Is It Becoming Near Impossible for a Prevailing Defendant to Collect Its Fees?

Once again, the Ninth Circuit Court of Appeals has reversed a District Court decision granting a prevailing defendant its attorneys' fees and costs. 

In R.P. v. Prescott Unified School District, 09-15651 (9th Cir., Feb. 4, 2011), the parents of an autistic child brought an administrative action under the Individuals with Disabilities Education Act (IDEA) against the School District, alleging the District failed to provide their child with free, appropriate public education. 

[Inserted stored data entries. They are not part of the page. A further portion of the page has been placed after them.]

Simulation summary

| Formula | System | Functional | Remark | d_Ru-O [angstrom] | Length of the shortest ruthenium–ruthenium bond [angstrom] | Length of the longest ruthenium–ruthenium bond [angstrom] | Length of the Ru-W bond to the adsorbed species [angstrom] |
|---|---|---|---|---|---|---|---|
| (0001) face of ruthenium with 25% of its hcp hollows filled by oxygen in a 2×2 superstructure | surface Ru atom (bonded to O and 9 Ru, and to W of the adsorbate; 1.2 Å below the adsorbate-free surface's top heavy atom) beside reacted WOCl4 (split into Cl3OW (on O and Ru) and Cl (on Ru)), coverage 0.99 per nm² | r²SCAN+rVV10 | other products may be lower | 2.01 | 2.55 | 2.88 | 2.49 |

* tetragonal Zr4CN3 (#123), S-for-C substitution (S_{C}), site fraction 1/4: LDA DOS near EF (about ±0.4 eV) 0.312 states/eV per atom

Calculated properties

Nb3TiC2N2 in #139
functional: HSE06
density of states within about 0.2 eV of the Fermi level: 0.331 states/eV per atom

CoMnTe in #216
functional: r2SCAN
density of states within about 0.2 eV of the Fermi level: 0.423 states/eV per atom
mean Fermi velocity: 4.702 10⁵ m/s
spin polarisation near the Fermi level: 97.36 %
largest spin moment on one atom: 3.853 μB

AgCuAl in Cc
functional: HSE06
density of states within about 0.2 eV of the Fermi level: 0.255 states/eV per atom

VMo in Fd-3m
functional: r2SCAN
density of states within about 0.2 eV of the Fermi level: 0.841 states/eV per atom
mean Fermi velocity: 5.330 10⁵ m/s
Drude plasma energy (mean over directions): 7.225 eV
resistivity times mean free path, ρλ (mean over directions): 6.380 10⁻¹⁶ Ω m²

AlCu2La in #194
functional: HSE06
density of states within about 0.2 eV of the Fermi level: 0.629 states/eV per atom

ZnNiCoGe in #119
functional: HSE12s
density of states within about 0.2 eV of the Fermi level: 0.238 states/eV per atom
mean Fermi velocity: 8.642 10⁵ m/s

Ba2Mg3Al in R-3m
functional: r2SCAN+SOC
density of states within about 0.2 eV of the Fermi level: 0.803 states/eV per atom

VRu3 in Pm-3m
functional: HISS
density of states within about 0.2 eV of the Fermi level: 0.798 states/eV per atom
mean Fermi velocity: 6.151 10⁵ m/s
shear modulus (Hill average): 165.2 GPa
Young's modulus (Hill average): 426.6 GPa
elastic constant C11: 490.2 GPa
elastic constant C12: 265.8 GPa

AlTaW4 in Cmmm
functional: WC
density of states within about 0.2 eV of the Fermi level: 0.874 states/eV per atom

Sc2BaKO6 in #123
functional: LDA
density of states within about 0.2 eV of the Fermi level: 1.293 states/eV per atom

Zn3Au2 in #166, with the lattice vectors of Pd2Zn3
functional: rMS-RPBEl
density of states within about 0.2 eV of the Fermi level: 0.213 states/eV per atom

Au3ZnGa2 in P4/mmm
functional: N12
remark: doubtful: it relaxed to a cell whose proportions differ from the given one's by over 8%
density of states within about 0.2 eV of the Fermi level: 0.277 states/eV per atom

B35 iron monogermanide, -3% equibiaxial strain in (10-10)
functional: r2SCAN
density of states within about 0.2 eV of the Fermi level: 0.551 states/eV per atom
spin polarisation near the Fermi level: -4.29 %
largest spin moment on one atom: 2.260 μB
energy relative to the unstrained cell: 21.51 meV/atom
mean in-plane stress, positive in tension: -8.322 GPa
lab value: unstrained FeGe (hexagonal, P6/mmm): ordered moment = 1.67 μB (for Fe, 4.2 K)

Ti2SiPTe2 in #115
functional: LDA
density of states within about 0.2 eV of the Fermi level: 0.350 states/eV per atom

La3ScO in Pm-3m
functional: sX-LDA
density of states within about 0.2 eV of the Fermi level: 0.719 states/eV per atom

Co4NiCu in #216, with the lattice vectors of TiNiCo4
functional: LDA
density of states within about 0.2 eV of the Fermi level: 1.624 states/eV per atom
spin polarisation near the Fermi level: -73.07 %
largest spin moment on one atom: 1.671 μB

ZrHfNiSi3 in Amm2, on the lattice of ZrTiNiSi3
functional: HSE06
density of states within about 0.2 eV of the Fermi level: 0.450 states/eV per atom

B20 AlPd, sheared by +0.75% between the [110] and [001] axes
functional: PBEsol
density of states within about 0.2 eV of the Fermi level: 0.265 states/eV per atom
energy relative to the unstrained cell: 0.179 meV/atom
shear stress: 0.543 GPa

TiRhAl in P63/mmc
functional: LDA
density of states within about 0.2 eV of the Fermi level: 0.703 states/eV per atom

ordered Si2.5Ge0.5C2 in #119
functional: AM05
density of states within about 0.2 eV of the Fermi level: 0.124 states/eV per atom

RhMoTa6 in #65, with the lattice vectors of V6MoRh
functional: HISS
density of states within about 0.2 eV of the Fermi level: 0.335 states/eV per atom

CuZnBa2 in #123
functional: rev-vdW-DF2
density of states within about 0.2 eV of the Fermi level: 1.095 states/eV per atom

Co2RuScC in #123, -1% equibiaxial strain in (001)
functional: TASK
density of states within about 0.2 eV of the Fermi level: 0.370 states/eV per atom
spin polarisation near the Fermi level: -26.33 %
largest spin moment on one atom: 0.757 μB

ordered Zr0.5Ti1.5NS in #156
functional: HSE06
density of states within about 0.2 eV of the Fermi level: 0.340 states/eV per atom

InOs2Ta in #225
functional: PBEsol
density of states within about 0.2 eV of the Fermi level: 0.062 states/eV per atom

Al3CuLa2CaGe2 in #38
functional: PBEsol
density of states within about 0.2 eV of the Fermi level: 0.451 states/eV per atom
shear modulus (Hill average): 43.67 GPa
Young's modulus (Hill average): 108.8 GPa
Poisson's ratio (Hill average): 0.246
longitudinal speed of sound in a polycrystal: 4.958 km/s
transverse speed of sound in a polycrystal: 2.878 km/s

W2Nb in Cmcm, -1.2% biaxial strain in the (100) plane
functional: rMS-RPBEl
density of states within about 0.2 eV of the Fermi level: 0.403 states/eV per atom

CuPt in #99
functional: LDA
density of states within about 0.2 eV of the Fermi level: 0.898 states/eV per atom

ZnSb2 in #98, with the lattice vectors of CdSb2
functional: PBEsol
density of states within about 0.2 eV of the Fermi level: 0.192 states/eV per atom

HfIrRhIn in I-4m2
functional: r2SCAN-L
density of states within about 0.2 eV of the Fermi level: 0.258 states/eV per atom
mean Fermi velocity: 7.413 10⁵ m/s

Sr4As in Pm-3m, on the lattice of Ba4As
functional: r2SCAN
remark: doubtful: the average over energy may be far from the value at the Fermi level itself, and can even change the other way
density of states within about 0.2 eV of the Fermi level: 1.270 states/eV per atom

ZrTaFeAl3 in R3m
functional: LDA
density of states within about 0.2 eV of the Fermi level: 0.917 states/eV per atom
spin polarisation near the Fermi level: -9.07 %
largest spin moment on one atom: 1.221 μB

Simulation summary

crystal & space group & functional & shortest distance from Ge to its first shell of neighbours [Å] & longest distance from Ge to its first shell of neighbours [Å] \\
\hline
Ge$_2$BiSb$_3$Te$_8$ & Cm, monoclinic & DFT-PBEsol & 2.725 & 3.361 \\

Calculated properties

H at the Σ5 (210)/[001] symmetric tilt GB in body-centred cubic W (1 solute atom per 0.90 nm²) was studied in r2SCAN meta-GGA (remark: not checked against measurements), where its surface segregation energy from an interstitial site in bulk W, solute at its most stable site on either fracture surface (negative if bound) equals -1.93 eV.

Simulation summary

formula, system, functional, remark, result
interstitial H in amorphous InGaZnO4 (cooled at 3 K/ps), 168-atom sample no. 3, DD-PBE0 + transition-state theory with r2SCAN prefactors, "a learned potential made the glass; the activation energy is too high, to judge by measurements", log10 diffusion coefficient (cm²/s) of the defect with charge +1 at T = 100 °C -16.6; log10 diffusion coefficient (cm²/s) of the defect with charge +1 at T = 200 °C -13.5; log10 diffusion coefficient (cm²/s) of the defect with charge +1 at T = 300 °C -11.5; log10 diffusion coefficient (cm²/s) of the defect with charge +1 at T = 400 °C -10.1
an O vacancy in amorphous In-Ga-Zn oxide (In:Ga:Zn = 4:1:1), 174-atom sample no. 6, r2SCAN + transition-state theory, a learned potential made the glass; not checked against measurements, "log10 D (cm²/s) at 200 °C, EF at the CBM, with trapping in charge state 0 -10.5; log10 D (cm²/s) at 300 °C, EF at the CBM, with trapping in charge state 0 -9.1; log10 D (cm²/s) at 400 °C, EF at the CBM, with trapping in charge state 0 -8.1"
"O-site vacancy in amorphous quaternary In–Ga–Zn–O, In:Ga:Zn = 2:3:1", mean over samples, HSE06 + transition-state theory with r2SCAN prefactors, a learned potential made the glass; not checked against measurements, log10 diffusion coefficient (cm²/s) of the defect with charge +2 at T = 100 °C -22.0; log10 diffusion coefficient (cm²/s) of the defect with charge +2 at T = 200 °C -17.6; log10 diffusion coefficient (cm²/s) of the defect with charge +2 at T = 300 °C -14.8; log10 diffusion coefficient (cm²/s) of the defect with charge +2 at T = 400 °C -12.8
interstitial H in amorphous In-Zn oxide (In:Zn = 1:1), mean over samples, HISS + transition-state theory with r2SCAN prefactors, "a learned potential made the glass; the activation energy is too high, to judge by measurements", log10 diffusion coefficient (cm²/s) of the defect with charge +1 at T = 100 °C -18.1; log10 diffusion coefficient (cm²/s) of the defect with charge +1 at T = 200 °C -14.5; log10 diffusion coefficient (cm²/s) of the defect with charge +1 at T = 300 °C -12.2; log10 diffusion coefficient (cm²/s) of the defect with charge +1 at T = 400 °C -10.6
V_O in a-In-Zn-O (In:Zn = 1:3), mean over samples, HISS + transition-state theory with r2SCAN prefactors, a learned potential made the glass; not checked against measurements, "log10 D (cm²/s) at 100 °C, EF at the CBM, with trapping in charge state 0 -22.3; log10 D (cm²/s) at 200 °C, EF at the CBM, with trapping in charge state 0 -17.6; log10 D (cm²/s) at 300 °C, EF at the CBM, with trapping in charge state 0 -14.6; log10 D (cm²/s) at 400 °C, EF at the CBM, with trapping in charge state 0 -12.5"
"O-site vacancy in amorphous quaternary In–Ga–Zn–O, In:Ga:Zn = 1:1:2", 162-atom sample no. 5, DD-PBE0 + transition-state theory with r2SCAN prefactors, a learned potential made the glass; not checked against measurements, log10 diffusion coefficient (cm²/s) of the defect with charge +2 at T = 100 °C -18.7; log10 diffusion coefficient (cm²/s) of the defect with charge +2 at T = 200 °C -15.1; log10 diffusion coefficient (cm²/s) of the defect with charge +2 at T = 300 °C -12.7; log10 diffusion coefficient (cm²/s) of the defect with charge +2 at T = 400 °C -11.1
V_O in a-In-Zn-O (In:Zn = 2:1), 168-atom sample no. 1, r2SCAN + transition-state theory, a learned potential made the glass; not checked against measurements, log10 diffusion coefficient (cm²/s) of the defect with charge +2 at T = 100 °C -11.4; log10 diffusion coefficient (cm²/s) of the defect with charge +2 at T = 200 °C -9.1; log10 diffusion coefficient (cm²/s) of the defect with charge +2 at T = 300 °C -7.6; log10 diffusion coefficient (cm²/s) of the defect with charge +2 at T = 400 °C -6.6
H interstitial in amorphous In-Sn-Zn-O (In:Sn:Zn = 3:1:2), 145-atom sample no. 1, HISS + transition-state theory with r2SCAN prefactors, "a learned potential made the glass; the activation energy is too high, to judge by measurements", log10 diffusion coefficient (cm²/s) of the defect with charge +1 at T = 100 °C -17.7; log10 diffusion coefficient (cm²/s) of the defect with charge +1 at T = 200 °C -14.4; log10 diffusion coefficient (cm²/s) of the defect with charge +1 at T = 300 °C -12.3; log10 diffusion coefficient (cm²/s) of the defect with charge +1 at T = 400 °C -10.8
V_O in a-Ga-Zn-O (Ga:Zn = 5:1), 174-atom sample no. 4, r2SCAN + transition-state theory, a learned potential made the glass; not checked against measurements, log10 diffusion coefficient (cm²/s) of the defect with charge +2 at T = 100 °C -21.2; log10 diffusion coefficient (cm²/s) of the defect with charge +2 at T = 200 °C -17.0; log10 diffusion coefficient (cm²/s) of the defect with charge +2 at T = 300 °C -14.2; log10 diffusion coefficient (cm²/s) of the defect with charge +2 at T = 400 °C -12.3
V_O in a-Ga-Zn-O (Ga:Zn = 1:1), 162-atom sample no. 4, r2SCAN + transition-state theory, a learned potential made the glass; not checked against measurements; corrected for the glass's own relaxation, "log10 D (cm²/s) at 100 °C, EF at the CBM, with trapping in charge state 0 -24.8; log10 D (cm²/s) at 200 °C, EF at the CBM, with trapping in charge state 0 -19.9; log10 D (cm²/s) at 300 °C, EF at the CBM, with trapping in charge state 0 -16.8; log10 D (cm²/s) at 400 °C, EF at the CBM, with trapping in charge state 0 -14.6"
an O vacancy in amorphous In-Ga-Zn oxide (In:Ga:Zn = 3:1:2), 168-atom sample no. 3, r2SCAN + transition-state theory, a learned potential made the glass; not checked against measurements; corrected for the glass's own relaxation, log10 diffusion coefficient (cm²/s) of the defect with charge +2 at T = 100 °C -18.8; log10 diffusion coefficient (cm²/s) of the defect with charge +2 at T = 200 °C -15.1; log10 diffusion coefficient (cm²/s) of the defect with charge +2 at T = 300 °C -12.7; log10 diffusion coefficient (cm²/s) of the defect with charge +2 at T = 400 °C -11.1
"H_i defect in amorphous In-Ga oxide, cation ratio In:Ga = 1:5", 180-atom sample no. 8, HISS + transition-state theory with r2SCAN prefactors, "a learned potential made the glass; the activation energy is too high, to judge by measurements", log10 diffusion coefficient (cm²/s) of the defect with charge +1 at T = 100 °C -17.6; log10 diffusion coefficient (cm²/s) of the defect with charge +1 at T = 200 °C -13.9; log10 diffusion coefficient (cm²/s) of the defect with charge +1 at T = 300 °C -11.6; log10 diffusion coefficient (cm²/s) of the defect with charge +1 at T = 400 °C -9.9
H interstitial in amorphous In-Ga-Zn-O (In:Ga:Zn = 1:3:6), 154-atom sample no. 1, HSE06 + transition-state theory with r2SCAN prefactors, "a learned potential made the glass; the activation energy is too high, to judge by measurements", "log10 D (cm²/s) at 100 °C, EF at the CBM, with trapping in charge state -1 -17.6; log10 D (cm²/s) at 200 °C, EF at the CBM, with trapping in charge state -1 -14.1; log10 D (cm²/s) at 300 °C, EF at the CBM, with trapping in charge state -1 -11.9; log10 D (cm²/s) at 400 °C, EF at the CBM, with trapping in charge state -1 -10.4"
H interstitial in amorphous In-Ga-Zn-O (In:Ga:Zn = 1:4:1), 174-atom sample no. 7, HSE06 + transition-state theory with r2SCAN prefactors, "a learned potential made the glass; the activation energy is too high, to judge by measurements", "log10 D (cm²/s) at 100 °C, EF at the CBM, with trapping in charge state -1 -18.7; log10 D (cm²/s) at 200 °C, EF at the CBM, with trapping in charge state -1 -15.2; log10 D (cm²/s) at 300 °C, EF at the CBM, with trapping in charge state -1 -12.9; log10 D (cm²/s) at 400 °C, EF at the CBM, with trapping in charge state -1 -11.3"
"H_i defect in amorphous In-Zn oxide, cation ratio In:Zn = 1:2", mean over samples, HSE06 + transition-state theory with r2SCAN prefactors, "a learned potential made the glass; the activation energy is too high, to judge by measurements", "log10 D (cm²/s) at 100 °C, EF at the CBM, with trapping in charge state -1 -17.9; log10 D (cm²/s) at 200 °C, EF at the CBM, with trapping in charge state -1 -14.3; log10 D (cm²/s) at 300 °C, EF at the CBM, with trapping in charge state -1 -12.0; log10 D (cm²/s) at 400 °C, EF at the CBM, with trapping in charge state -1 -10.4"
V_O in a-Ga-Zn-O (Ga:Zn = 1:5), 150-atom sample no. 7, DD-PBE0 + transition-state theory with r2SCAN prefactors, a learned potential made the glass; not checked against measurements; corrected for the glass's own relaxation, "log10 D (cm²/s) at 100 °C, EF at the CBM, with trapping in charge state 0 -30.1; log10 D (cm²/s) at 200 °C, EF at the CBM, with trapping in charge state 0 -24.1; log10 D (cm²/s) at 300 °C, EF at the CBM, with trapping in charge state 0 -20.1; log10 D (cm²/s) at 400 °C, EF at the CBM, with trapping in charge state 0 -17.3"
DFT results

According to r²SCAN, orthorhombic potassium tetrafluoroborate has a mean atoms-in-molecules (AIM) basin volume for K of 18.7 Å³, a mean atoms-in-molecules (AIM) basin volume for B of 1.0 Å³ and a mean atoms-in-molecules (AIM) basin volume for F of 15.1 Å³. At the r²SCAN level, titanium pyrophosphate [P2<sub>1</sub>] shows a mean atoms-in-molecules (AIM) basin volume for Ti of 6.8 Å³, a mean atoms-in-molecules (AIM) basin volume for P of 2.8 Å³ and a mean atoms-in-molecules (AIM) basin volume for O of 16.0 Å³. At the r²SCAN+rVV10 level, CdInSnBr5 [C2/c] shows a mean atoms-in-molecules (AIM) basin volume for Cd of 21.4 Å³, a mean atoms-in-molecules (AIM) basin volume for In of 33.5 Å³, a mean atoms-in-molecules (AIM) basin volume for Sn of 23.8 Å³ and a mean atoms-in-molecules (AIM) basin volume for Br of 40.1 Å³. According to r²SCAN, Ca<sub>5</sub>RhAg<sub>4</sub> [P4/mmm] has a mean atoms-in-molecules (AIM) basin volume for Ca of 14.6 Å³, a mean atoms-in-molecules (AIM) basin volume for Rh of 31.1 Å³ and a mean atoms-in-molecules (AIM) basin volume for Ag of 33.5 Å³. At the r²SCAN level, YAgZnIn [F-43m] shows a mean atoms-in-molecules (AIM) basin volume for Y of 15.8 Å³, a mean atoms-in-molecules (AIM) basin volume for Ag of 22.9 Å³, a mean atoms-in-molecules (AIM) basin volume for Zn of 19.8 Å³ and a mean atoms-in-molecules (AIM) basin volume for In of 23.0 Å³. At the r²SCAN level, Mg6ZnIn2 [P-62m] shows a mean atoms-in-molecules (AIM) basin volume for Mg of 8.4 Å³, a mean atoms-in-molecules (AIM) basin volume for Zn of 45.5 Å³ and a mean atoms-in-molecules (AIM) basin volume for In of 48.6 Å³. According to r²SCAN, Ca<sub>5</sub>AgAu<sub>4</sub> [P4/mmm] has a mean atoms-in-molecules (AIM) basin volume for Ca of 14.0 Å³, a mean atoms-in-molecules (AIM) basin volume for Ag of 33.4 Å³ and a mean atoms-in-molecules (AIM) basin volume for Au of 33.6 Å³. According to r²SCAN, Pd7Bi [Fm-3m] has a mean atoms-in-molecules (AIM) basin volume for Pd of 15.8 Å³ and a mean atoms-in-molecules (AIM) basin volume for Bi of 17.4 Å³. At the r²SCAN+U+rVV10 level, CsPb2TiCl8 [P-1] shows a mean atoms-in-molecules (AIM) basin volume for Cs of 36.9 Å³, a mean atoms-in-molecules (AIM) basin volume for Pb of 24.7 Å³, a mean atoms-in-molecules (AIM) basin volume for Ti of 9.4 Å³ and a mean atoms-in-molecules (AIM) basin volume for Cl of 31.3 Å³. According to r²SCAN+rVV10, C22H40N10O8 [P-1] has a mean atoms-in-molecules (AIM) basin volume for C of 8.9 Å³, a mean atoms-in-molecules (AIM) basin volume for H of 4.2 Å³, a mean atoms-in-molecules (AIM) basin volume for O of 18.3 Å³ and a mean atoms-in-molecules (AIM) basin volume for N of 15.7 Å³. At the r²SCAN level, Rh<sub>3</sub>B<sub>2</sub> [R-3c] shows a mean atoms-in-molecules (AIM) basin volume for Rh of 14.8 Å³ and a mean atoms-in-molecules (AIM) basin volume for B of 6.3 Å³. At the r²SCAN level, Ta<sub>3</sub>Mo<sub>7</sub> [C2/m] shows a mean atoms-in-molecules (AIM) basin volume for Ta of 15.1 Å³ and a mean atoms-in-molecules (AIM) basin volume for Mo of 16.7 Å³. At the r²SCAN level, SrPt<sub>2</sub>Zn<sub>3</sub> [P6/mmm] shows a mean atoms-in-molecules (AIM) basin volume for Sr of 17.6 Å³, a mean atoms-in-molecules (AIM) basin volume for Pt of 23.7 Å³ and a mean atoms-in-molecules (AIM) basin volume for Zn of 15.1 Å³. According to r²SCAN, ScMo [P4/nmm] has a mean atoms-in-molecules (AIM) basin volume for Sc of 14.5 Å³ and a mean atoms-in-molecules (AIM) basin volume for Mo of 24.6 Å³. At the r²SCAN level, Pd<sub>8</sub>GaSn<sub>2</sub> [Immm] shows a mean atoms-in-molecules (AIM) basin volume for Pd of 16.9 Å³, a mean atoms-in-molecules (AIM) basin volume for Ga of 11.7 Å³ and a mean atoms-in-molecules (AIM) basin volume for Sn of 15.7 Å³. According to r²SCAN+rVV10, AmS2I2 [P-1] has a mean atoms-in-molecules (AIM) basin volume for Am of 19.9 Å³, a mean atoms-in-molecules (AIM) basin volume for S of 27.3 Å³ and a mean atoms-in-molecules (AIM) basin volume for I of 46.0 Å³. At the r²SCAN level, TiRuPtGa [I-4m2] shows a mean atoms-in-molecules (AIM) basin volume for Ti of 8.9 Å³, a mean atoms-in-molecules (AIM) basin volume for Ru of 17.2 Å³, a mean atoms-in-molecules (AIM) basin volume for Pt of 19.8 Å³ and a mean atoms-in-molecules (AIM) basin volume for Ga of 11.7 Å³. At the r²SCAN level, NbPt<sub>4</sub>Be<sub>3</sub> [P4/mmm] shows a mean atoms-in-molecules (AIM) basin volume for Nb of 13.4 Å³, a mean atoms-in-molecules (AIM) basin volume for Pt of 20.2 Å³ and a mean atoms-in-molecules (AIM) basin volume for Be of 1.9 Å³. According to r²SCAN+rVV10, NpHBr<sub>2</sub> [P6<sub>3</sub>/mmc] has a mean atoms-in-molecules (AIM) basin volume for Np of 19.9 Å³, a mean atoms-in-molecules (AIM) basin volume for H of 7.3 Å³ and a mean atoms-in-molecules (AIM) basin volume for Br of 33.8 Å³. At the r²SCAN level, PmCuOS [P4/nmm] shows a mean atoms-in-molecules (AIM) basin volume for Pm of 16.5 Å³, a mean atoms-in-molecules (AIM) basin volume for Cu of 12.6 Å³, a mean atoms-in-molecules (AIM) basin volume for O of 12.4 Å³ and a mean atoms-in-molecules (AIM) basin volume for S of 22.6 Å³. At the r²SCAN level, YScS<sub>2</sub> [R-3m] shows a mean atoms-in-molecules (AIM) basin volume for Y of 15.0 Å³, a mean atoms-in-molecules (AIM) basin volume for Sc of 11.0 Å³ and a mean atoms-in-molecules (AIM) basin volume for S of 25.7 Å³. According to r²SCAN, LaAg<sub>2</sub>Au<sub>2</sub> [I4/mmm] has a mean atoms-in-molecules (AIM) basin volume for La of 22.2 Å³, a mean atoms-in-molecules (AIM) basin volume for Ag of 19.5 Å³ and a mean atoms-in-molecules (AIM) basin volume for Au of 24.8 Å³. At the r²SCAN level, Sc<sub>2</sub>Ru<sub>3</sub>Ir [P6<sub>3</sub>/mmc] shows a mean atoms-in-molecules (AIM) basin volume for Sc of 10.6 Å³, a mean atoms-in-molecules (AIM) basin volume for Ru of 18.1 Å³ and a mean atoms-in-molecules (AIM) basin volume for Ir of 21.7 Å³. According to r²SCAN, Cs<sub>2</sub>EuV<sub>4</sub>O<sub>12</sub> [P4/mmm] has a mean atoms-in-molecules (AIM) basin volume for Cs of 32.8 Å³, a mean atoms-in-molecules (AIM) basin volume for Eu of 16.9 Å³, a mean atoms-in-molecules (AIM) basin volume for V of 7.9 Å³ and a mean atoms-in-molecules (AIM) basin volume for O of 17.2 Å³.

When an administrative law judge ruled against them, the parents appealed to the District Court alleging the same IDEA violations, but also included claims under the Americans with Disabilities Act (ADA) and the Rehabilitation Act

The District Court not only found for the School District, but also found the parents' action both without foundation and brought for an improper purpose, consquently awarding the District its attorneys' fees and costs. 

While the Ninth Circuit generally affirmed the substantive portion of the lower court's decision, it reversed the fee award.  

The court determined the action was not unfounded, citing to the parents' claim for additional education, which was a remedy available to them under the IDEA statutory scheme. The parents had made plausible arguments; the fact that their arguments did not carry the day did not make those arguments automatically frivolous.

Similary, the court determined the action was not brought for an improper purpose. 

If the claims were not frivolous, then as a matter of law they could not have been filed for an improper purpose. Moreover, the non-IDEA claims were not frivolous either, because the parents would have had plausible claims under the ADA and Rehabilitation Act, but they were not allowed to amend their complaint after the cutoff date for amended pleadings.

While it is not impossible for a prevailing defendant to collect its statutory fees from a plaintiff, the burden of proof can be daunting in most instances.